This summer, the Spektrum Film Discussion Club returns once again to Świdnica’s Market Square with open-air screenings. The theme of this year’s three free screenings is Szzzz….Secret!, and the first screening kicks off on July 5th!
What is a secret? Is it a hidden truth, inconvenient knowledge, a puzzle to be solved, or perhaps something that defies clear understanding? In this series, we explore three films that each approach the theme of secrecy in completely different ways — using diverse formal, narrative, and emotional languages. Each film plunges the viewer into a web of ambiguous relationships, concealed identities, and moral dilemmas.
What all three films have in common is the elusiveness of truth. The secret is not resolved in the traditional sense — instead, it evolves, deepens, and leaves us with questions that perhaps are meant to remain unanswered. It is precisely in this uncertainty that cinema finds its greatest power — in its ability to ask difficult questions and provoke reflection.
Join us in uncovering what lies hidden.
Based on the real-life interrogation of American whistleblower Reality Winner, the film transports us into an almost theatrical space of tension, where every line of dialogue is taken directly from the actual FBI transcript. Here, the secret is not about what happened — but why it happened, what it means, and what the consequences are. The confined setting, austere form, and documentary precision create an atmosphere of unease, where even silence carries weight. Reality is a portrait of a society built on information — and the price paid by those who dare to reveal it.
A musical, a thriller, and a social drama all in one. Audiard, known for his formal experimentation, this time tells the story of a trans woman who — fleeing the past of a Mexican cartel boss — tries to start anew as Emilia. The secret of identity here is not only the narrative catalyst but also a universal tale of transformation, longing, and redemption. The film balances camp aesthetics with the gravity of its subject, asking how far one can go to find oneself — and what it costs to abandon the past.
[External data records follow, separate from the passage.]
Q: What does HSE06 (VASP, on relaxed structures, arrangements: 3, hybrid on mesh: True) give for the Si diffusion step along Si⁰–Si³⁺–O in SiO₂/Si(001) interface model A (entry 1, d(Si–Si) = 2.39 Å, ∠Si–O–Si = 118°)?
A: The defect formation energy relative to the atom in c-Si is 3.57 eV.

Task: estimate the r2SCAN (CP2K, on a learned potential's structure, repeats: 2x2x1, spin orbit: False) result for an elementary arsenic diffusion step from O to O past Si⁴⁺ at the interface of SiO₂ with (111)-oriented silicon (structural model A, site 14, Si-O-Si bridges of 139° and 118°).
Answer: defect formation energy relative to the atom in c-Si 3.71 eV

Q: What does r2SCAN (CP2K, relaxed, mesh: 1, repeats: 2x2x1, spin orbit: False) give for Ga hopping along Si⁰-Si²⁺-O at a Si(001)/SiO2 interface, model A (entry 57: Si-Si 2.32 Å, Si-O-Si 148°)?
A: The defect formation energy relative to the atom in c-Si is 2.93 eV.

Q: What does PET-MAD (a learned potential) give for a single P atom hopping along the O-Si⁴⁺-O unit at site 5, with Si-O-Si bond angles of 129° and 154°, in model C of the +2.4%-strained SiO₂/Si(110) interface?
A: The defect formation energy relative to the atom in c-Si is 3.74 eV and the E_final − E_initial for the jump is -0.700 eV.

Q: What does DFT-HSE06 give for the Si hop along Si³⁺–Ge–O (Ge on a second Si³⁺ site) in a-SiO₂ with an O vacancy (entry 6, d(Si–Si) = 2.32 Å, ∠Si–O–Si = 155°) at a strain of -2.2%?
A: The defect formation energy relative to the atom in c-Si is 3.39 eV, the E_final − E_initial for the jump is -0.830 eV and the migration energy is 1.14 eV.

Task: estimate the DFT-HSE06 result for Ge hopping along Si⁰-Si³⁺-O at a Si(110)/SiO2 interface, model D (entry 14: Si-Si 2.34 Å, Si-O-Si 127°) at -0.1% strain.
Answer: defect formation energy relative to the atom in c-Si 3.68 eV

Task: estimate the DFT-HSE06 result for a single B hop via Si⁰-Si²⁺-O (Si(001)/SiO₂ interface, model A, entry #34, r(Si-Si) = 2.38 Å, θ(Si-O-Si) = 142°).
Answer: defect formation energy relative to the atom in c-Si 2.67 eV, E_final − E_initial for the jump -0.470 eV and migration energy 0.19 eV

Q: What does DFT-HSE06 give for Sb migration along Si³⁺-O-Si⁴⁺ at the Si(110)/SiO₂ interface under -1.2% strain (model A, across site 19, Si-O-Si angle 143°)?
A: The defect formation energy relative to the atom in c-Si is 4.12 eV, the E_final − E_initial for the jump is -1.83 eV and the migration energy is 0.2 eV.

Task: estimate the PET-MAD (a learned potential) result for the Si⁰–Si²⁺–O diffusion pathway for oxygen at the interface between (001) silicon and SiO₂ (model B, entry 20: Si–Si = 2.36 Å, Si–O–Si = 142°).
Answer: defect formation energy relative to the atom in c-Si -1.21 eV

Task: estimate the HSE06 (CP2K, on relaxed structures, cutoff ry: 1400, force limit: 0.02) result for S hopping along O-Si⁴⁺-S(for O) in amorphous SiO2, model A (around 79: Si-O-Si 137° and 138°).
Answer: defect formation energy relative to the atom in c-Si 0.69 eV

Task: estimate the DFT-HSE06 result for the Si hop at the Si(110)/SiO₂ interface (model D, entry 25, path B_(Si⁰)–Si²⁺–O, r(Si–Si) = 2.35 Å, θ(Si–O–Si) = 134°).
Answer: defect formation energy relative to the atom in c-Si 1.56 eV, E_final − E_initial for the jump 1.43 eV and migration energy 1.44 eV

Task: estimate the PET-MAD (a learned potential) result for an elementary S diffusion step along Si⁰→Si²⁺→Ge (Ge-for-O substitution) at the interface of SiO₂ with (001)-oriented silicon (model B, entry 45, 2.33 Å Si–Si bond, 149° Si–O–Si angle) under an applied strain of -1.0%.
Answer: defect formation energy relative to the atom in c-Si -0.87 eV

Task: estimate the HSE06 (VASP, on relaxed structures, arrangements: 3) result for the H diffusion hop along the P_O–Si⁴⁺–(CH₂)_O path in a-SiO₂ (model E, around site 31, ∠Si–O–Si = 120° and 120°).
Answer: defect formation energy relative to the atom in c-Si -2.92 eV

Q: What does HSE06 (VASP, on a learned potential's structure, cutoff ev: 650, fock grid: Normal, spin orbit: False) give for P migration along Ge-O-Si³⁺ with Ge substituting for Si³⁺ at the Si(111)/SiO₂ interface (model A, across site 36, Si-O-Si angle 152°)?
A: The defect formation energy relative to the atom in c-Si is 2.36 eV.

Computed values

Mg3CdZn2S6 (Cm), Bi substituting for Mg (site 1 of 3), 1 in 9 by DFT-LDA → total spin magnetic moment of the cell 0.999 μ_B, largest atomic spin magnetic moment 0.303 μ_B
CuCNS (P63mc, #186), vanadium-on-Cu substitution, 1-in-8 replacement by TASK → total spin magnetic moment of the cell 4 μ_B, largest atomic spin magnetic moment 2.917 μ_B
ε-In2S3, Na-on-In substitution (Na_In), 1-in-12 replacement by MGGAC → total spin magnetic moment of the cell 2.016 μ_B, largest atomic spin magnetic moment 0.344 μ_B
W3MoS5Te3 (Pm), neutral S vacancy (site 5 of 5), 24-atom cell by r²SCAN+rVV10 (remark: doubtful) → total spin magnetic moment of the cell 0.125 μ_B, largest atomic spin magnetic moment 0.135 μ_B
AlScLu2O6 (R3, #146), neutral Lu-site vacancy (V_Lu) (site 1 of 2), 40-atom host supercell by PBEsol+SOC → total spin magnetic moment of the cell 2.946 μ_B, largest atomic spin magnetic moment 0.262 μ_B, maximum on-site orbital magnetic moment (absolute value) 0.083 μ_B
FeK2O6I (Fm-3m, #225), neutral Fe-site vacancy (V_Fe), 40-atom host supercell by r²SCAN+rVV10 (remark: not the ground state) → total spin magnetic moment of the cell 18 μ_B, largest atomic spin magnetic moment 4.012 μ_B
fergusonite NbLaO4, Pd-on-Nb substitution (Pd_Nb), 1-in-4 replacement by GGA-PBEsol → total spin magnetic moment of the cell 1 μ_B, largest atomic spin magnetic moment 0.289 μ_B
CmO2 (Fm-3m, #225), Cl-on-O substitution (Cl_O), 1-in-16 replacement by r²SCAN → total spin magnetic moment of the cell 49 μ_B, largest atomic spin magnetic moment 6.042 μ_B
Hg3Cd3S4Se2 (P3m1, #156), As-on-Se substitution (As_Se) (next to 4 Cd), 1-in-6 replacement by HSE (remark: doubtful) → total spin magnetic moment of the cell 0.000 μ_B, largest atomic spin magnetic moment 0.000 μ_B
MgSiO3 post-perovskite (Cmcm, #63), Cr-on-Si substitution (Cr_Si), 8.33% Cr substitution by r²SCAN → total spin magnetic moment of the cell 2 μ_B, largest atomic spin magnetic moment 1.826 μ_B
KNaMg2P2 (P4mm), neutral P vacancy (site 2 of 2), 24-atom cell by PBEsol+D3(BJ) (remark: doubtful) → total spin magnetic moment of the cell 0.000 μ_B, largest atomic spin magnetic moment 0.000 μ_B
LiCl2 (P-1, #2), Mg-on-Li substitution (Mg_Li), 1-in-8 replacement by r²SCAN → total spin magnetic moment of the cell 0.997 μ_B, largest atomic spin magnetic moment 0.404 μ_B
VBa3O5 (I4/mcm, #140), neutral Ba interstitial (Ba_i), 36-atom host supercell by optPBE-vdW → total spin magnetic moment of the cell 5.998 μ_B, largest atomic spin magnetic moment 1.505 μ_B
Sn2ZnNa2S6 (Fdd2, #43), Sb-on-Sn substitution (Sb_Sn), 1-in-8 replacement by r²SCAN (remark: doubtful) → total spin magnetic moment of the cell 0.500 μ_B, largest atomic spin magnetic moment 0.148 μ_B
wurtzite CdS (P63mc, #186), Ti-on-Cd substitution (Ti_Cd), 25% Ti substitution by WC → total spin magnetic moment of the cell 1.959 μ_B, largest atomic spin magnetic moment 1.715 μ_B
Al7NAs6 (R3, #146), neutral Al-site vacancy (V_Al) (site 3 of 3), 42-atom host supercell by r²SCAN (remark: doubtful: the moment doesn't fit the electron count, so bands are partly filled on this k-mesh) → total spin magnetic moment of the cell 1.5 μ_B, largest atomic spin magnetic moment 0.292 μ_B
wurtzite GaAs (P63mc), Ca substituting for Ga, 1 in 18 by r²SCAN (remark: doubtful) → total spin magnetic moment of the cell 0.250 μ_B, largest atomic spin magnetic moment 0.023 μ_B
Al3Ga2In2N7 (Cm, #8), Mg-on-Al substitution (Mg_Al) (site 3 of 3), 1-in-6 replacement by DD-r²SCANH (remark: doubtful) → total spin magnetic moment of the cell 1 μ_B
chalcopyrite MgSiP2, Na-on-Mg substitution (Na_Mg), 1-in-16 replacement by r²SCAN (remark: doubtful: the moment doesn't fit the electron count, so bands are partly filled on this k-mesh) → total spin magnetic moment of the cell 0.756 μ_B, largest atomic spin magnetic moment 0.073 μ_B
LuRbO2 (P63/mmc, #194), neutral Lu-site vacancy (V_Lu), 32-atom host supercell by DFT-LDA → total spin magnetic moment of the cell 2.948 μ_B, largest atomic spin magnetic moment 0.351 μ_B
palmierite-type V2Sr3O8, Rb-on-Sr substitution (Rb_Sr) (6-fold site), 1-in-12 replacement by optPBE-vdW → total spin magnetic moment of the cell 1 μ_B, largest atomic spin magnetic moment 0.060 μ_B
WMn2Ba3O9 (P-3m1, #164), neutral Li in an interstitial position (Li_i), 30-atom host supercell by r²SCAN+rVV10 → total spin magnetic moment of the cell 17 μ_B, largest atomic spin magnetic moment 3.742 μ_B
α-quartz SiO2 (P3221), Au substituting for Si, 16.7% Au by AM05 → total spin magnetic moment of the cell 1 μ_B, largest atomic spin magnetic moment 0.205 μ_B
sodalite-type Al6Ca4O13, Sn-on-Al substitution (Sn_Al), 1-in-12 replacement by DFT-LDA (remark: doubtful: the moment doesn't fit the electron count, so bands are partly filled on this k-mesh) → total spin magnetic moment of the cell 0.750 μ_B, largest atomic spin magnetic moment 0.427 μ_B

{"formula": "InxGa1−xAs (x = 0.625)/In0.4375Al0.5Ga0.0625As0.75Sb0.25, (001) orientation, at the in-plane lattice constant of InP", "xc": "HSE06 with spin–orbit coupling", "conduction-band offset (In0.4375Al0.5Ga0.0625As0.75Sb0.25 minus In0.625Ga0.375As) [eV]": 0.694, "valence-band offset (In0.625Ga0.375As minus In0.4375Al0.5Ga0.0625As0.75Sb0.25) [eV]": -0.0580, "computed Eg(In0.625Ga0.375As) [eV]": 0.536, "computed Eg(In0.4375Al0.5Ga0.0625As0.75Sb0.25) [eV]": 1.17}
{"formula": "NbSe2(0001) on a V2O5(001) substrate", "xc": "r²SCAN+rVV10", "shortest distance across the interface [angstrom]": 3.05, "interface dipole Δ [eV]": -1.47}
{"formula": "NiGa/InAs(100) Schottky contact", "xc": "r²SCAN with HSE06 band edges", "remark": "this method failed a lab check: a barrier's change between two contacts on one III–V crystal; this method failed a lab check: a barrier's change between two nitrides or other such compounds on Si or Ge", "n-type SBH [eV]": -0.122, "p-type SBH [eV]": 0.372}
{"formula": "film of Na2S(110) on InSb(110)", "xc": "r²SCAN+rVV10 with HSE06 band edges", "valence-band offset (Na2S minus InSb) [eV]": -2.56, "conduction-band offset (Na2S minus InSb) [eV]": 0.940}
{"formula": "F-43m CdS(110) on R-3m NaInS2(10-14)", "xc": "r²SCAN+rVV10", "interfacial work of separation [J m-2]": 0.599, "shortest distance across the interface [angstrom]": 2.62, "interface dipole Δ [eV]": 0.954}
{"formula": "Ag(100) on a Fe(100) substrate", "xc": "r²SCAN+rVV10", "interfacial work of separation [J m-2]": 3.09, "shortest distance across the interface [angstrom]": 2.75, "V_CPD [eV]": 0.483}
{"formula": "monolayer MoTe2 on Ti(11-20)", "xc": "r²SCAN+rVV10", "remark": "the sheet didn't stay whole", "rigid work of separation [J m-2]": 2.60, "monolayer–substrate separation [angstrom]": 2.12, "contact work function [eV]": 3.27, "vacuum level change (sheet-covered minus bare surface) [eV]": 1.22}
{"formula": "Ru(10-10) on a tetragonal YSi2(001) substrate", "xc": "r²SCAN+rVV10", "interfacial work of separation [J m-2]": 4.65, "shortest distance across the interface [angstrom]": 2.27, "V_CPD [eV]": 0.264}
{"formula": "CaAl4O7(100) on a CaGa4O7(100) substrate", "xc": "r²SCAN+rVV10", "interfacial work of separation [J m-2]": 2.53, "shortest distance across the interface [angstrom]": 1.76, "interface dipole Δ [eV]": -0.100}
{"formula": "Y2(O2)3", "sg": "R-3c", "xc": "r²SCAN", "formation energy [eV per atom]": -2.25}
{"formula": "film of Li2Se(111) on Ge(111)", "xc": "r²SCAN+rVV10 with HSE06 band edges", "valence-band offset (Li2Se minus Ge) [eV]": -0.702, "conduction-band offset (Li2Se minus Ge) [eV]": 2.30}
{"formula": "TiN(001) on HfSiO4(100) (zircon structure)", "xc": "r²SCAN+rVV10", "remark": "this method failed a lab check: a work of adhesion's change between two substrates", "interfacial work of separation [J m-2]": 0.720, "work of adhesion Wad (at most 2γ_metal) [J m-2]": 0.724, "Young's contact angle [degrees]": 126}
{"formula": "Ba(110)/W2C(111) (ζ-Fe2N type) interface", "xc": "r²SCAN+rVV10", "interfacial work of separation [J m-2]": 2.18, "work of adhesion Wad (at most 2γ_metal) [J m-2]": 0.798, "Young's contact angle [degrees]": 0, "equilibrium interfacial distance d0 [angstrom]": 1.94}
{"formula": "Ag2F(10-10) on a rhombohedral CuAlO2(01-12) substrate", "xc": "r²SCAN+rVV10", "remark": "this method failed a lab check: work of separation", "interfacial work of separation [J m-2]": 1.37}
{"formula": "tungsten rhenium carbide W3ReC4", "sg": "P-6m2", "xc": "r²SCAN", "K0 [GPa]": 414}
{"formula": "film of CuAlS2(110) on PbTi3O7(100)", "xc": "r²SCAN+rVV10 with HSE06 band edges", "valence-band offset (CuAlS2 minus PbTi3O7) [eV]": 0.559, "conduction-band offset (CuAlS2 minus PbTi3O7) [eV]": 0.408}
{"formula": "film of GaAs(111)B on Sb2TeSe2(0001)", "xc": "r²SCAN+rVV10 with HSE06 band edges", "valence-band offset (GaAs minus Sb2TeSe2) [eV]": 0.990, "conduction-band offset (GaAs minus Sb2TeSe2) [eV]": 1.79}
{"formula": "Ni(001) on La2SiO5(100) (X1 oxyorthosilicate structure)", "xc": "r²SCAN+rVV10", "remark": "this method failed a lab check: a work of adhesion's change between two substrates", "interfacial work of separation [J m-2]": 1.42, "work of adhesion Wad (at most 2γ_metal) [J m-2]": 1.42, "Young's contact angle [degrees]": 121}
{"formula": "Li2O(111) contacted by Fe(110)", "xc": "r²SCAN+rVV10 with HSE06 band edges", "remark": "this method failed a lab check: a barrier's change between two metals on one substrate", "n-type SBH [eV]": 4.61, "p-type SBH [eV]": 2.06}
{"formula": "Fm-3m Ir(110) on R-3m SrNiF6(11-20)", "xc": "r²SCAN+rVV10", "shortest distance across the interface [angstrom]": 2.00, "interface dipole Δ [eV]": -2.51}
{"formula": "AuIr on amorphous HfSiO4", "xc": "r²SCAN with HSE06 band edges", "remark": "a learned potential made the glass; doubtful", "p-type SBH [eV]": 3.75}
{"formula": "HfSe3(001) on a CaTiO3(100) substrate", "xc": "r²SCAN+rVV10", "interfacial work of separation [J m-2]": 0.388, "shortest distance across the interface [angstrom]": 3.21, "interface dipole Δ [eV]": -0.189}
{"formula": "Ni3B(010) on a Sb2Te3(0001) substrate", "xc": "r²SCAN+rVV10", "remark": "this method failed a lab check: work of separation", "interfacial work of separation [J m-2]": 2.48}
{"formula": "TbZn(100) on an AlN(10-10) substrate, coincidence cell 2", "xc": "r²SCAN+rVV10", "shortest distance across the interface [angstrom]": 2.54, "interface dipole Δ [eV]": -0.218}
{"formula": "Li3NbO4(100) on a PdSe2(001) substrate", "xc": "r²SCAN+rVV10", "interfacial work of separation [J m-2]": 0.435, "shortest distance across the interface [angstrom]": 2.74, "interface dipole Δ [eV]": -0.103}
{"formula": "Ir(111) on a ZrRu(100) substrate, coincidence cell 3", "xc": "r²SCAN+rVV10", "interfacial work of separation [J m-2]": 5.40, "shortest distance across the interface [angstrom]": 2.61, "V_CPD [eV]": 1.41}
{"formula": "cementite-type Pd3P (111) surface", "xc": "r²SCAN", "E_vac − EF [eV]": 4.75}
{"formula": "Fm-3m Pt(111) on R-3m BaTiF6(11-20)", "xc": "r²SCAN+rVV10", "remark": "this method failed a lab check: work of separation", "interfacial work of separation [J m-2]": 0.427}
{"formula": "R-3m NiCl2(0001) on Fd-3m ZnGa2O4(111)", "xc": "r²SCAN+rVV10", "interfacial work of separation [J m-2]": 0.559, "shortest distance across the interface [angstrom]": 2.26, "interface dipole Δ [eV]": -0.190}
{"formula": "P63mc ZnO(10-10) on C2/m HgCdO2(11-1), fit 2", "xc": "r²SCAN+rVV10 with HSE06 band edges", "valence-band offset (ZnO minus HgCdO2) [eV]": -0.617, "conduction-band offset (ZnO minus HgCdO2) [eV]": 0.0537}
{"formula": "BeGeN2", "sg": "Pna21", "case": "partner: Ag(111)", "xc": "r²SCAN+rVV10", "interfacial adhesion work W_adh with Ag(111) at the r²SCAN+rVV10 level [J m-2]": 1.87, "adhesion-to-cohesion ratio for contact with silver (111) at the r²SCAN-rVV10 level": 0.79, "interfacial energy γ with the silver (111) surface calculated using r2SCAN+rVV10 [J m-2]": 1.73}
{"formula": "Fm-3m CaO(100) on P4/nmm Ba2OTe(001)", "xc": "r²SCAN+rVV10", "interfacial work of separation [J m-2]": 0.390, "shortest distance across the interface [angstrom]": 3.04, "interface dipole Δ [eV]": -0.194}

The winner of the Palme d’Or in 2023 appears, at first glance, to be a classic courtroom drama — but only at first glance. When the protagonist’s husband dies under unclear circumstances, the investigation turns into a vivisection of intimate relationships, unspoken truths, and personal wounds. Where does the truth lie — and are we even capable of knowing it? The film offers no definitive answers, forcing the audience to constantly re-evaluate their own judgments. The secret at the heart of this film is not just a question of guilt — but a reflection on our own need for moral order and what we are willing to accept as “credible.”